An event unfolds: the human reaction to the alien, culminating in an unfinished leap, beyond which is either death or, equally unknowable, life. This is human, yes, but it is not "a human story," not in the sense those words are commonly understood to have. "Bloom" deserves recognition precisely to the extent that it resists the human story that Bossert's workshop friends "helped" him find, and falters precisely to the extent that it is willing to be merely another story.


Niall said...

So this was a very thought-provoking read, for the ways in which it different from my own reading. I'm persuaded, certainly, that there is the tension you describe between "event" and "story", between "people" and "characters", and that the story would be better if it fully committed to the first parts of those pairs. I do think the ending is very effective, precisely because it's a moment forced by events as much as it is chosen by the characters. And I do like the strength of the overall structure.

Two stray observations:

(1) I wasn't sure about the "Improvised Evolutionary Device" nickname for the Bloom. It felt a little too contemporary, and it felt like it was making the story's inspiration a little too obvious. On the other hand it makes the point that while the story does fit into the Lem/inexplicable model of alien encounters, it also fits into the Giger/weapon model, which I hadn't thought about before that point; which arguably makes more of the colonialism subtext you identify.

(2) I'm not sure what ethnicity "Ki Ninurta" denotes (wikipedia suggests Ninurta is the Sumerian god of war), but it's not the same ethnicity as "Ben" and "Andrea"; so Ki is othered through that, through her invasion by the Bloom, and through the fact that she's from an off-Earth colony. She's very other, is my point, and gains markers of otherness throughout the story, despite the fact that she's the viewpoint character. I'm not sure how that interacts with the presentation of her as a traumatised character. Are those additional markers of alien-ness just to prepare us for the direction of her leap at the end? Do they to some extent validate Ben's prejudice (clearly the story doesn't *want* to validate Ben, but does it)?

Ethan Robinson said...


To your strays:

1) Agreed that the IED thing is an off note (also was grossed out by the "hur hur hur I hope the military dude beat you up good" bit that came with it), but it was in passing enough for me to mostly just write it off. Interesting observation there (with "Giger/weapon"), though, that hadn't explicitly occurred to me.

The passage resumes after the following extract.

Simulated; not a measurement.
{"material": "amorphous Ge₁₀Se₇₆S₁₄", "nominal_atomic_percent": {"Ge": 10.0, "S": 14.0, "Se": 76.0}, "how_its_cells_were_made": "A learned potential (a NEP) cooled 6 melts of about 100 atoms (starting temperature 1200 K) at 0.7 K/ps, under 0.3 GPa, and another, PET-MAD, annealed them. VASP, in r²SCAN+rVV10 without spin, then relaxed each glass's atoms and volume at 0 K. The melts were cooled under a load, which was chosen to bring six trial glasses near their measured densities. So fast a quench leaves more disorder than a real glass has, and the composition may really crystallise or unmix.", "cell": "Number 4 of 6. One cell's values scatter about the glass's.", "atoms_in_the_cell": {"Ge": 10, "S": 14, "Se": 76}, "structure": {"method": "A learned potential's quench, last relaxed in r²SCAN+rVV10 by our DFT code.", "cubic_cell_side_angstrom": 14.434, "positions_angstrom": {"Ge": [[1.34, 4.7, 7.75], [10.64, 7.03, 12.4], [1.26, 1.17, 8.45], [10.6, 12.19, 13.56], [2.48, 12.06, 12.02], [11.75, 9.49, 5.5], [10.82, 0.38, 11.23], [14.38, 1.85, 2.33], [1.92, 2.25, 5.06], [10.67, 3.71, 11.67]], "S": [[9.84, 14.34, 6.86], [10.53, 8.33, 7.0], [5.23, 6.04, 12.07], [3.46, 12.5, 10.03], [12.78, 0.94, 1.07], [10.08, 13.02, 10.18], [10.49, 5.68, 10.58], [5.9, 2.01, 11.21], [0.09, 13.66, 8.38], [0.99, 9.47, 10.07], [0.3, 6.69, 7.63], [2.01, 1.46, 1.52], [8.66, 7.99, 12.85], [1.28, 12.52, 7.11]], "Se": [[7.11, 7.96, 9.78], [4.05, 10.88, 13.39], [12.51, 11.78, 0.54], [3.08, 9.18, 7.19], [2.8, 7.59, 3.79], [13.15, 8.47, 14.35], [10.61, 12.35, 7.09], [14.19, 3.0, 8.28], [3.42, 6.3, 1.9], [12.11, 13.51, 2.08], [4.45, 7.23, 7.01], [8.57, 11.25, 14.41], [12.93, 6.27, 8.97], [5.13, 12.62, 1.89], [3.01, 1.13, 6.83], [6.18, 14.28, 11.86], [11.73, 1.17, 7.14], [11.86, 4.24, 3.17], [13.12, 0.97, 11.1], [5.97, 8.6, 0.64], [11.88, 8.34, 8.77], [12.85, 2.94, 12.37], [2.92, 12.54, 2.53], [8.44, 13.61, 2.96], [5.3, 0.44, 1.11], [12.41, 8.57, 12.11], [9.45, 4.19, 13.63], [0.41, 10.95, 11.62], [6.64, 7.82, 7.46], [9.1, 2.4, 1.8], [11.18, 5.69, 14.29], [5.9, 10.89, 11.9], [7.87, 9.28, 3.78], [3.68, 8.05, 0.35], [2.09, 3.48, 11.06], [6.84, 4.51, 7.53], [3.23, 2.5, 3.06], [13.84, 9.87, 6.52], [10.73, 11.5, 4.82], [5.26, 12.28, 7.13], [7.05, 0.17, 14.01], [6.86, 5.5, 1.08], [3.14, 4.64, 9.35], [6.71, 4.53, 5.19], [14.01, 9.03, 2.82], [5.5, 13.73, 5.38], [0.66, 6.93, 14.23], [0.83, 6.42, 12.0], [10.83, 3.33, 6.75], [9.36, 9.06, 0.25], [14.34, 1.14, 4.59], [9.56, 2.16, 10.32], [0.08, 11.88, 5.41], [3.99, 10.72, 5.74], [11.84, 8.34, 3.37], [7.24, 2.18, 7.82], [1.5, 13.65, 13.52], [12.3, 4.62, 5.49], [2.1, 4.57, 5.5], [2.31, 8.02, 11.03], [5.57, 4.57, 13.6], [11.13, 11.42, 11.33], [4.62, 10.58, 9.96], [7.06, 5.83, 10.73], [2.4, 1.18, 10.54], [8.87, 5.47, 4.86], [1.53, 11.91, 0.71], [0.55, 7.2, 4.04], [8.72, 7.1, 3.2], [10.24, 0.1, 13.51], [6.87, 3.4, 2.04], [9.34, 1.27, 3.79], [7.57, 12.59, 4.8], [13.99, 4.18, 2.21], [5.37, 1.62, 9.13], [5.69, 9.24, 2.95]]}}, "density": {"method": "The volume that VASP's r²SCAN+rVV10 gave after the learned potential's quench.", "known_error": "It was about 4% under the measured density in 32 chalcogenide glasses and films.", "g_per_cm3": 3.96}, "thermal_conductivity": {"method": "Calculated by the harmonic theory of Allen and Feldman, in r²SCAN+rVV10 without spin, by our plane-wave PAW DFT code. That relaxed the cell's atoms again at its volume, to 0.003 eV/Å, and found its force constants by perturbation theory, at 300 eV and Γ. They were interpolated to 4×4×4 wavevectors, with the long-ranged forces of the Born charges. A mode's diffusivity sums its couplings to the others by the heat flux, and we gave that sum's delta function a Gaussian's standard deviation of 0.38 meV, which is four spacings of the lower half of the modes. The modes have Bose–Einstein statistics, and the structure is frozen at every temperature. Anharmonicity, the long free paths of sound waves, any electrons' heat and a film's interfaces are left out.", "known_error": "It usually reads low, and it failed its check on changes. For about 35 chalcogenide glasses and films at room temperature, it gave a median of about 0.75 of the measured value, and 0.6 to 1.15 for eight in ten. Most bulk selenides read about 0.7, as did Ge₂Sb₂Te₅, the best-measured film, while one laboratory's films and two Te-rich glasses mostly read high. It followed the changes among bulk Ge–Ga–Se glasses, but among like tellurides it did worse than assuming none. Other temperatures are unchecked, and many such glasses soften or crystallise below 600 K.", "at_300_k_w_per_m_k": 0.13, "along_x_y_and_z_at_300_k_w_per_m_k": [0.106, 0.153, 0.132], "by_temperature_w_per_m_k": {"100 K": 0.121, "150 K": 0.127, "200 K": 0.129, "250 K": 0.13, "300 K": 0.13, "400 K": 0.131, "500 K": 0.131, "600 K": 0.132}}, "dielectric_response": {"method": "Perturbation theory in r²SCAN+rVV10 by our DFT code, on one shifted k-point, with the ions' part from the harmonic modes at Γ. One soft mode can dominate that part in a cell.", "known_error": "These weren't checked against measurements, and defect levels in a quenched cell's gap can inflate them. In 99 chalcogenide cells the electronic constant was a median 6% above that of a method in VASP, and the static one 9%.", "electronic_dielectric_constant": 6.71, "static_dielectric_constant": 8.18, "mean_born_charges_e": {"Ge": 2.36, "S": -0.8, "Se": -0.16}}, "run_times": ["r²SCAN+rVV10 relaxation, perturbation theory with a field and Allen–Feldman sums in our DFT code (100 atoms): 931 s on 16 vCPUs (AMD EPYC)."]}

2) I wondered something similar about that name, and a much longer version of this post included more about Ki's alienation/otherness, but I wasn't able to really make it work in a way I was pleased with, and the whole thing was just too damn long even for me, haha, so I excised it.

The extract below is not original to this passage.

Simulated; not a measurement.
{"formula": "MnCoRuGa", "space_group": "F-43m", "property": "optical response and colour of a metal", "method": {"name": "r²SCAN", "program": "dft", "known_error": "In our tests on 21 metals, its reflectance near 633 nm missed the measured one by 4 percentage points in the median, but by 19 to 28 in copper, TiN and AuAl₂, and in an earlier test by 38 in VN."}, "notes": ["The spectrum is that of independent particles, without local fields or spin–orbit coupling. The free electrons' damping isn't calculated, but taken as 0.1 eV. The transitions between bands are smeared by 0.1 eV, and their lifetimes, which would smooth peaks and dips, are left out.", "A reflectance is a flat surface's at normal incidence, and the colour is that of its mirror reflection in daylight. They and ε are means over polarisations. The film is free-standing and has that mean ε, and the sunlight is AM1.5G. The sphere is far smaller than the wavelength, and a value for a range is a mean over photon energy. The dip is the lowest clear local minimum from 390 to 750 nm, and its place is only rough.", "These are the figures of the magnetic order that is given, and can change much with that order. The plasma energy and colour can be far off if the moments are false. Its magnetic order, with its orbitals, has less symmetry than the structure, and so adds to any difference between polarisations. Domains, or warmth, would average that part out.", "The lowest plasmon is taken as the first energy at which ε₁ rises through zero with an ε₂ under 2, or under 5 if that zero is sharp. The strongest peak of energy loss can lie far higher. Over 8 eV ε₁ often grazes zero, so the plasmon can be many eV wide, and another zero could have counted. Its energy hasn't been tested against measurement.", "The remaining notes are on the crystal's structure and ground state.", "r²SCAN puts the magnetic metals Cr, Fe and Co too low in energy beside many of their compounds, so one that has been made can seem unstable, most of all where that element is among its competing phases.", "r²SCAN can give a metal moments that are too large, or that the real one lacks, and can choose the wrong order."], "caution": "The crystal's structure or ground state is in some doubt; see the notes after the results.", "structure": {"cell": {"a": 5.878}, "sites": [["Mn", "4a", 0, 0, 0], ["Co", "4c", 0.25, 0.25, 0.25], ["Ru", "4d", 0.75, 0.75, 0.75], ["Ga", "4b", 0.5, 0.5, 0.5]], "relaxed_in": "r²SCAN", "starting_structure": "a calculated one from the Open Quantum Materials Database"}, "values": {"unscreened_plasma_energy_of_free_electrons_eV": 3.1, "polarisation_of_plasmon_and_onset": "in the direction in which the crystal conducts best", "lowest_plasmon_eV": 15.52, "interband_onset_eV": null, "reflectance_percent": {"450 nm": 53, "550 nm": 53, "633 nm": 55, "650 nm": 54}, "permittivity_at_633_nm": {"ε1": 12, "ε2": 28}, "dip_in_reflectance": {"wavelength_nm": 720, "reflectance_percent": 51}, "interband_ε2": {"0.5 eV": 55, "0.75 eV": 30, "1 eV": 27, "1.25 eV": 28, "1.5 eV": 26, "2 eV": 27, "3 eV": 26, "5 eV": 7.9}, "colour_CIELAB": {"L*": 78, "a*": 1, "b*": 0, "C*": 1}, "sunlight_absorbed_by_an_opaque_piece_percent": 45, "daylight_through_a_10_nm_film_percent": 17, "width_of_hyperbolic_range_eV": null, "absorption_of_a_small_sphere_in_water_um2_per_um3": {"400 to 700 nm": 9.2, "700 to 1350 nm": 4.2}, "mean_interband_ε2_from_800_to_2500_nm": 31}, "ground_state": {"method": "r²SCAN", "program": "dft", "energy_above_hull_meV_per_atom": 23, "magnetic_order": "antiferromagnetic"}, "notes_on_the_results": {"notes": ["The free electrons' plasma energy is 3.10 eV (3.7 at 35° from a, 3.7 at 45° from c and 1.2 at 55° from a). The plasmon is given for light polarised in the direction in which the crystal conducts best. That polarisation's ε₁ first rises through zero at 0.97 eV, but with an ε₂ of 26 that is too damped to count as a plasmon. The lowest zero that is sharp, or has little loss, is the plasmon at 15.52 eV.", "Up to 8 eV, the mean ε₂ of the transitions between bands has a local peak of 55 at 0.5 eV. For light polarised in the direction in which the crystal conducts best, the ε₂ of the transitions between bands is already over 1 at 0.3 eV, the lowest energy that is looked at, so no onset is given. A clear window, in which it stays under 1 just above the plasmon, is looked for only where the plasmon lies under 5 eV.", "At 633 nm, depending on the polarisation, the reflectance runs from 53 to 57%, a contrast of 4 points.", "The absorption of a small sphere of it in water has no strong, clear peak between 0.5 and 5 eV, but rises to 67 μm² per μm³ by 5 eV. The sphere's plasmon needs ε₁ near −3.5 and a small ε₂.", "From 0.3 eV, the lowest energy that is looked at, to 0.97 eV, ε₁ is negative for one polarisation and positive for another, and that is the widest of several such stretches. But to count as hyperbolic it has to be larger in size than ε₂ in both, and no such range is 0.05 eV wide. Within that stretch it comes nearest at 0.30 eV, where ε is −55 + 98i at 35° from c and 33 + 21i at 55° from a.", "The order of its spins splits polarisations that the structure makes alike, so its contrast between polarisations and any hyperbolic range may owe something to that order, and aren't given as values.", "The remaining notes are on the crystal's structure and ground state.", "In its magnetic order, a distortion strains the crystal by up to 1.0% and shifts atoms by up to 0.04 Å, which is averaged out in the structure that is given."]}, "run_times": {"this_property": ["r²SCAN single point with independent-particle optics (8 atoms, 864 k-points, 125 bands, k·p interpolation between the k-points, spin-polarised): 3.2 min on 4 vCPUs (AMD EPYC)."]}}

I think I'd come down on the "no the story does not validate Ben" side. Ki is indeed extremely, multiply "othered": as a woman among men (an undesirable woman at that, both in her physical disfigurement and in her unwillingness to provide emotional support for men--"the woman job," as Joanna Russ called it--which is where much of the harassment she gets comes from), as a native of a very different planet, and as you point out probably of some different racial or ethnic category than the other characters we're given (we do have a Yu, off-stage, but Western European/American white people seem to dominate), all this before we even get into the literally alien elements in her body.

But in the context of the seemingly-still-capitalist seemingly-still-expanding-for-resources future Bossert gives us, having these aspects of her be significant in this way strikes me as more honest than just pretending that some mythological transcendent Progress will in the future somehow magick away the racism and misogyny that are the foundation of capitalism. (To be clear, I'm not saying this is your argument, rather that it's a commonplace of "color/genderblind sf".) This kind of thing is also suggested in the sexual economy of Ben and Andrea's relationship--and in the somewhat puzzled but committed empathy Andrea feels for Ki.

And in this way for me, the direction of Ki's leap at the end has an element of Thelma & Louise to it, but also brings to mind Tiptree's "The Women Men Don't See" and Fowler's "What I Didn't See"--so the question then becomes, is this defeatism, or is it something more expansive?